> **WHAT IS NEEDED**
Lift out, unaltered, the lines of the material below between the line holding "HfCa₆O₈ (No. 225)" and the line holding "ZnLaCsTe₃ (No. 63)", counting both.

> **RECORDS TO PROCESS**

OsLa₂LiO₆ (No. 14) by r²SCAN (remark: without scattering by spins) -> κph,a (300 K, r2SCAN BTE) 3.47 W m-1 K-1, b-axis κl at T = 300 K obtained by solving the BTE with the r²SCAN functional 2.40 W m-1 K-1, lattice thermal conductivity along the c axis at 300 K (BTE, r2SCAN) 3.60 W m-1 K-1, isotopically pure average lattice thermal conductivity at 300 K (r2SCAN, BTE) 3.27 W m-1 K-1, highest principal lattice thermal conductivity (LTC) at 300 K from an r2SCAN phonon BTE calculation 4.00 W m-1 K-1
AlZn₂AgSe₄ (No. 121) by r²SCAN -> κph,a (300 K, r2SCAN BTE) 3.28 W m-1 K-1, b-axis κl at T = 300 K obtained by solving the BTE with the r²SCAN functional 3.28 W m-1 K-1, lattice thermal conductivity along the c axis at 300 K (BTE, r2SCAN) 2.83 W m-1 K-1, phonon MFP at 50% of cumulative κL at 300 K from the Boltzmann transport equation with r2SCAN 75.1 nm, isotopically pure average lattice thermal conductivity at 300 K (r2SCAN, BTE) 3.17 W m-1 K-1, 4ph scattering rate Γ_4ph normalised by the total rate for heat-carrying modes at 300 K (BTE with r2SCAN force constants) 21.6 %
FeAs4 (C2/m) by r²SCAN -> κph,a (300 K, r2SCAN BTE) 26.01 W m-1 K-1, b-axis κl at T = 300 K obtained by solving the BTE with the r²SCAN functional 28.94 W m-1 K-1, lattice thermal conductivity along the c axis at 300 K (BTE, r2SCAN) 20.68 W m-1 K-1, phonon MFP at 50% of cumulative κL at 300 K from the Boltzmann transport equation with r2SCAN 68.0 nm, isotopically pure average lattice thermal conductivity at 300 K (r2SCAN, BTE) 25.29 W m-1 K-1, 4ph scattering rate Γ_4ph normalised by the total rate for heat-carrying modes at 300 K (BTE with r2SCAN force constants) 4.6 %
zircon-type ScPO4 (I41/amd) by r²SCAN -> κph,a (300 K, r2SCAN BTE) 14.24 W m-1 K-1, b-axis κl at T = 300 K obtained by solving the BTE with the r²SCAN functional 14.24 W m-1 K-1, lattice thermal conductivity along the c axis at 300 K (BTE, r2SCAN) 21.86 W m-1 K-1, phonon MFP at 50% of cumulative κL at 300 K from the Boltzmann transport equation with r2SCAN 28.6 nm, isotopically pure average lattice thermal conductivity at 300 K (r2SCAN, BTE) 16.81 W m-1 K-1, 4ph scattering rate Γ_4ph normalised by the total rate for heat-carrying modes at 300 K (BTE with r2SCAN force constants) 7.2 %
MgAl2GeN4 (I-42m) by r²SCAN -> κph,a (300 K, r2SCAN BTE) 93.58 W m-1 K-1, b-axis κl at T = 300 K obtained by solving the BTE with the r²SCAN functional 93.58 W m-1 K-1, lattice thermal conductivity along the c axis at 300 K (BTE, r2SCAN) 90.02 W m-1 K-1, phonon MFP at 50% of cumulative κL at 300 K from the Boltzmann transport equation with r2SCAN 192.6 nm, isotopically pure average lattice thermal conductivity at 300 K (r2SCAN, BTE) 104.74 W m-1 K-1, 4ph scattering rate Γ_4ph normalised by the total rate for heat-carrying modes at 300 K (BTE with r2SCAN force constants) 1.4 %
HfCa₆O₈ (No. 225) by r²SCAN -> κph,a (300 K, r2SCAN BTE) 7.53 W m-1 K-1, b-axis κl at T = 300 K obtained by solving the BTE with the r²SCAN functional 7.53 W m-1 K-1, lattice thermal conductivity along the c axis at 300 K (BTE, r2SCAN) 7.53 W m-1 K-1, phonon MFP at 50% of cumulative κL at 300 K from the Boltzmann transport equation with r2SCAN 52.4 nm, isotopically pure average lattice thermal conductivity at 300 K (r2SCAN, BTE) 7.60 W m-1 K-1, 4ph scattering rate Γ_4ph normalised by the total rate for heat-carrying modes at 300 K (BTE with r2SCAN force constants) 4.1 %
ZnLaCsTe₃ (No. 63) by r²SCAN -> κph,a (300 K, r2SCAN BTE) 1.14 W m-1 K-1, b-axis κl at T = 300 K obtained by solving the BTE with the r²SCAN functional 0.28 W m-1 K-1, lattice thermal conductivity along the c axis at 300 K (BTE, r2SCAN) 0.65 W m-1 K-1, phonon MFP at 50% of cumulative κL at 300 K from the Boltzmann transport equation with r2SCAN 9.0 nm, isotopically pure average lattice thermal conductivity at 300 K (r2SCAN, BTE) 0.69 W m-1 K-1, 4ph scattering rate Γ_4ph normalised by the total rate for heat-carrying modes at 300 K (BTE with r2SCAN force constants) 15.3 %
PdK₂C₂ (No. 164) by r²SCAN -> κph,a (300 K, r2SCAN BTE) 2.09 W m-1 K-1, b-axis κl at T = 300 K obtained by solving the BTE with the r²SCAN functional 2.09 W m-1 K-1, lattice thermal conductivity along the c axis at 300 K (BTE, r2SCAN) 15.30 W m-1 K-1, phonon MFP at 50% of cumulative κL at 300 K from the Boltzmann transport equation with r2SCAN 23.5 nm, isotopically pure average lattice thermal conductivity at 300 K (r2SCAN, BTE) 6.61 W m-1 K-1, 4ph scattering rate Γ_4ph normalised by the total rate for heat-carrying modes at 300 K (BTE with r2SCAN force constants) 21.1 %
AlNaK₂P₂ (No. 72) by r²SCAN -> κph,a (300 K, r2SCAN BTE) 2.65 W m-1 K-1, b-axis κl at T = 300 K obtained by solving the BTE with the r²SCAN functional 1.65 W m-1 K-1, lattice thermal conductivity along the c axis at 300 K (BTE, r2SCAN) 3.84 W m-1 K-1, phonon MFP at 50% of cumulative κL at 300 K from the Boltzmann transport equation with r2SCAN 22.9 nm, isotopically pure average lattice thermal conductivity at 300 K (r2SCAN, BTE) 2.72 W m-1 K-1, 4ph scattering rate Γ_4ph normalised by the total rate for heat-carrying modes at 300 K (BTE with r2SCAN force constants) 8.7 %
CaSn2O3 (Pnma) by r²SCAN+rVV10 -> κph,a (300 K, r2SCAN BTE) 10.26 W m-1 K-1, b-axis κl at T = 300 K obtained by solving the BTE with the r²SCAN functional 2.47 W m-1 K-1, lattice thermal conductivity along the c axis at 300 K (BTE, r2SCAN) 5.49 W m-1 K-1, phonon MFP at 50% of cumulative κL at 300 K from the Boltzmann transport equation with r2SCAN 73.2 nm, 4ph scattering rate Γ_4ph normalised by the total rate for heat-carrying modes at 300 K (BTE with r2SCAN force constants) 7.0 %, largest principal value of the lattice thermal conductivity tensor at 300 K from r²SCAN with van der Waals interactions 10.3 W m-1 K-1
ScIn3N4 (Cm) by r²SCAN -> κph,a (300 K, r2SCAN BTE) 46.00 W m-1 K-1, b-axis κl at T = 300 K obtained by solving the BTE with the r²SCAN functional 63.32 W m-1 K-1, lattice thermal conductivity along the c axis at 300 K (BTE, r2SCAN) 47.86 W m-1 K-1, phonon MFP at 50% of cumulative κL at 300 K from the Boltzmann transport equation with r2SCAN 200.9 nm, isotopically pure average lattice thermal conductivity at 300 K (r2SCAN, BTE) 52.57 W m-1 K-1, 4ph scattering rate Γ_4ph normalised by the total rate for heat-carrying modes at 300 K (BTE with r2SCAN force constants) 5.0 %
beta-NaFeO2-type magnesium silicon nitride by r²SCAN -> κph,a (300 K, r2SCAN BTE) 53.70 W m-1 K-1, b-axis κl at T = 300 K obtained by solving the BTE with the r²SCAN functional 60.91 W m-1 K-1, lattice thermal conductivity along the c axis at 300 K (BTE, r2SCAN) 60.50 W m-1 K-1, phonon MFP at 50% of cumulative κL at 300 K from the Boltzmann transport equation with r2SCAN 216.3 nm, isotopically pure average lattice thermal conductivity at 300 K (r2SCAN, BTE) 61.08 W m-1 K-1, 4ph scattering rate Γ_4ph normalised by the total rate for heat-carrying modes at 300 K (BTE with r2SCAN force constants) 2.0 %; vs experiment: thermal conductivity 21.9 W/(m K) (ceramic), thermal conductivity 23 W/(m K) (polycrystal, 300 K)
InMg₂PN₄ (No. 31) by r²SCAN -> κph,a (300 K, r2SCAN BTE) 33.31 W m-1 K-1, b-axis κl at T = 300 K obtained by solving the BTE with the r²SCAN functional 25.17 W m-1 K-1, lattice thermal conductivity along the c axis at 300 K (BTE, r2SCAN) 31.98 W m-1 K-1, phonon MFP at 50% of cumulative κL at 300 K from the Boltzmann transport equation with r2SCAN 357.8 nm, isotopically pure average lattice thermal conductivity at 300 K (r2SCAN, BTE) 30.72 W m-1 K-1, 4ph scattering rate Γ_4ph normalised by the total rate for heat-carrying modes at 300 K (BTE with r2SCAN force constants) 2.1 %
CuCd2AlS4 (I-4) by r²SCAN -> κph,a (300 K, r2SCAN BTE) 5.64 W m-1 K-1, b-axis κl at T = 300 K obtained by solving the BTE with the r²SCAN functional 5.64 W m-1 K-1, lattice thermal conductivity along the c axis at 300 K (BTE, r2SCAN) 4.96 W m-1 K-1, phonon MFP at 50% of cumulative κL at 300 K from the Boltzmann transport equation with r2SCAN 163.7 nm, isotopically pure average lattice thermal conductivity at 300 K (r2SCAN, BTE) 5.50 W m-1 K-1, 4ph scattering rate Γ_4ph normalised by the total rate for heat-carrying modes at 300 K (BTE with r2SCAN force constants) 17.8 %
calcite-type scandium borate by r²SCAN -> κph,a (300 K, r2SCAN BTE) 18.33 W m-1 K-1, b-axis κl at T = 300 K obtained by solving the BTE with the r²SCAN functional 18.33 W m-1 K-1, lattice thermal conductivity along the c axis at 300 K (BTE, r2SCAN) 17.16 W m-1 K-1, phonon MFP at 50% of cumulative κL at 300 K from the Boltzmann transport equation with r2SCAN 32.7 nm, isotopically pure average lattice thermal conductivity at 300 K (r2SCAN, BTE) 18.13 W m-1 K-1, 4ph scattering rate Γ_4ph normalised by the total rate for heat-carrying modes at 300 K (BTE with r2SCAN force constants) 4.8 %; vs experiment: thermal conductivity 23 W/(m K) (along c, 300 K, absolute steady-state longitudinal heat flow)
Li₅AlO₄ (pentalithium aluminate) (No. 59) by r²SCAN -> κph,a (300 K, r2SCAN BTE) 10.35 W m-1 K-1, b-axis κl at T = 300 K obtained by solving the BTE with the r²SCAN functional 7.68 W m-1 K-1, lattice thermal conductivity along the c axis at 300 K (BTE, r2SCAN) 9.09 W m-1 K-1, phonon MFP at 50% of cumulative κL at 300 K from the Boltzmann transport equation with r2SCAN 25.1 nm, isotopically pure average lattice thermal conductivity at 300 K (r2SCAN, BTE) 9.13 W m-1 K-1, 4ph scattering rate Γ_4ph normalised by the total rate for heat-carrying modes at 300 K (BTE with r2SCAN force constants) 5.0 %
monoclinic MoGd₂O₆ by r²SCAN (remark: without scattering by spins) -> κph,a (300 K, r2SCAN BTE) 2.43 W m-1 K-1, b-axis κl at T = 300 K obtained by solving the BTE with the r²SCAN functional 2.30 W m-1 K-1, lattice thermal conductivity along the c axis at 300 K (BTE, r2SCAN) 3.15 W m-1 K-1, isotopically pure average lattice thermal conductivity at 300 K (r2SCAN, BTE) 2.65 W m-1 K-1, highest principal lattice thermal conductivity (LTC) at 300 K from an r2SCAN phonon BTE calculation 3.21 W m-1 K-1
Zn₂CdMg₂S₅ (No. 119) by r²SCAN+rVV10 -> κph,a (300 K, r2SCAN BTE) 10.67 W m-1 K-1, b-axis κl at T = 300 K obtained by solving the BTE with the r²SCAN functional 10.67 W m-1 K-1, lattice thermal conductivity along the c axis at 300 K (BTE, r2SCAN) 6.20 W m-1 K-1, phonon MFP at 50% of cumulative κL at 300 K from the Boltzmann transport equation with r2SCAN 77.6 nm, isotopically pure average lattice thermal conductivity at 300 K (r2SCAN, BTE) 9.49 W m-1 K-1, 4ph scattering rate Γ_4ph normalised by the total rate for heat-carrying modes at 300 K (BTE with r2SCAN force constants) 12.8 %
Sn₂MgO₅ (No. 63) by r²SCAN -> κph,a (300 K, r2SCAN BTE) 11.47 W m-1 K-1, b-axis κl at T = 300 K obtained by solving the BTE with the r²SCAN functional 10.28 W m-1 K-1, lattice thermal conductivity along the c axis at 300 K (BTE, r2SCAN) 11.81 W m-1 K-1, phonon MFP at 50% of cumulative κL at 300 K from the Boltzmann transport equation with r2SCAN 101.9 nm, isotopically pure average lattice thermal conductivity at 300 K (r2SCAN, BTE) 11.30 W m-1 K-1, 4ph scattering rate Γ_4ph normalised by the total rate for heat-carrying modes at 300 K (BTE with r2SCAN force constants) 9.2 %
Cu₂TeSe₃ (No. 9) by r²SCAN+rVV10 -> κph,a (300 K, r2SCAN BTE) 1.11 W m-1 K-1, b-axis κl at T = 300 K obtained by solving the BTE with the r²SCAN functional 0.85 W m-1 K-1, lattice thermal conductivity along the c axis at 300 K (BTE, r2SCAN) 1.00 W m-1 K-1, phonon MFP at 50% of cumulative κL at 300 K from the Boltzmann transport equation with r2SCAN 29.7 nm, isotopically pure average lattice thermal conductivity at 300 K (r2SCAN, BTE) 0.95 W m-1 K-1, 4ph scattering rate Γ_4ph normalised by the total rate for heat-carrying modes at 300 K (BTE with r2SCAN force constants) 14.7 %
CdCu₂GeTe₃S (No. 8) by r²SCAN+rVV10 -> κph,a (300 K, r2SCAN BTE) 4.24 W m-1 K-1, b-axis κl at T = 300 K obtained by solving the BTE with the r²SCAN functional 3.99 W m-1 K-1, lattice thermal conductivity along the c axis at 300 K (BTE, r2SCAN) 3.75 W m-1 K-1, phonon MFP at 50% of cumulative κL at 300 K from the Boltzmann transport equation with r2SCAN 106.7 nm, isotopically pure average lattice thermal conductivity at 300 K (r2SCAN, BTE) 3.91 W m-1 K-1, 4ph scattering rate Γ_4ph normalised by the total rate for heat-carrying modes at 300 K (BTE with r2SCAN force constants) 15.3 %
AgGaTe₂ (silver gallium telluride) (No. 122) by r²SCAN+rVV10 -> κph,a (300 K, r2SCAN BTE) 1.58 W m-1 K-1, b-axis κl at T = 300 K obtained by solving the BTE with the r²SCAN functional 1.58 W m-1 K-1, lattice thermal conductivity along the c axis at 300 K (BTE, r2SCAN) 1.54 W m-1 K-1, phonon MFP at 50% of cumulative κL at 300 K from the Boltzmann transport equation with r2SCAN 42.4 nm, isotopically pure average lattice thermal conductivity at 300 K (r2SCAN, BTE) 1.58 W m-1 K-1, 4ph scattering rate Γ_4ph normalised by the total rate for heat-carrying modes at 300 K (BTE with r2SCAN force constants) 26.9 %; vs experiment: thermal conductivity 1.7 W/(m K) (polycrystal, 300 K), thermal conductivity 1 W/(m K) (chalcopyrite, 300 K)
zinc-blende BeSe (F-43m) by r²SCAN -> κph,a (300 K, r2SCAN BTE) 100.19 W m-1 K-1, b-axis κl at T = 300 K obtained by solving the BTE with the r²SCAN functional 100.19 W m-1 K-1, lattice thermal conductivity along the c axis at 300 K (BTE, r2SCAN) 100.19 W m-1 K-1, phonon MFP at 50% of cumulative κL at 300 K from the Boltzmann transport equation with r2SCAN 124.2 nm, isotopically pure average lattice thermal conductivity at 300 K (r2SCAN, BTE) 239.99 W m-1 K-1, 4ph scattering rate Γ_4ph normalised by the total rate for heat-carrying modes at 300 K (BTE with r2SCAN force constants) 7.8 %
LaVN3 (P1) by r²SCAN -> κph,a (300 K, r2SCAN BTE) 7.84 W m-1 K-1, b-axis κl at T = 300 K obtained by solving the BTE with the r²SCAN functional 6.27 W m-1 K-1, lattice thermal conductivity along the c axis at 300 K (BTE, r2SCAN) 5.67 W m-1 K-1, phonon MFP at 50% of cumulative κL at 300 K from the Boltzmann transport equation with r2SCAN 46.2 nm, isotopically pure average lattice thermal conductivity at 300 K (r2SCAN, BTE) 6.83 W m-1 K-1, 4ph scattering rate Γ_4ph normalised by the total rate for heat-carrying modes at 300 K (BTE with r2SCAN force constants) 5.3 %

> **ANSWER FOR THE TASK**
HfCa₆O₈ (No. 225) by r²SCAN -> κph,a (300 K, r2SCAN BTE) 7.53 W m-1 K-1, b-axis κl at T = 300 K obtained by solving the BTE with the r²SCAN functional 7.53 W m-1 K-1, lattice thermal conductivity along the c axis at 300 K (BTE, r2SCAN) 7.53 W m-1 K-1, phonon MFP at 50% of cumulative κL at 300 K from the Boltzmann transport equation with r2SCAN 52.4 nm, isotopically pure average lattice thermal conductivity at 300 K (r2SCAN, BTE) 7.60 W m-1 K-1, 4ph scattering rate Γ_4ph normalised by the total rate for heat-carrying modes at 300 K (BTE with r2SCAN force constants) 4.1 %
ZnLaCsTe₃ (No. 63) by r²SCAN -> κph,a (300 K, r2SCAN BTE) 1.14 W m-1 K-1, b-axis κl at T = 300 K obtained by solving the BTE with the r²SCAN functional 0.28 W m-1 K-1, lattice thermal conductivity along the c axis at 300 K (BTE, r2SCAN) 0.65 W m-1 K-1, phonon MFP at 50% of cumulative κL at 300 K from the Boltzmann transport equation with r2SCAN 9.0 nm, isotopically pure average lattice thermal conductivity at 300 K (r2SCAN, BTE) 0.69 W m-1 K-1, 4ph scattering rate Γ_4ph normalised by the total rate for heat-carrying modes at 300 K (BTE with r2SCAN force constants) 15.3 %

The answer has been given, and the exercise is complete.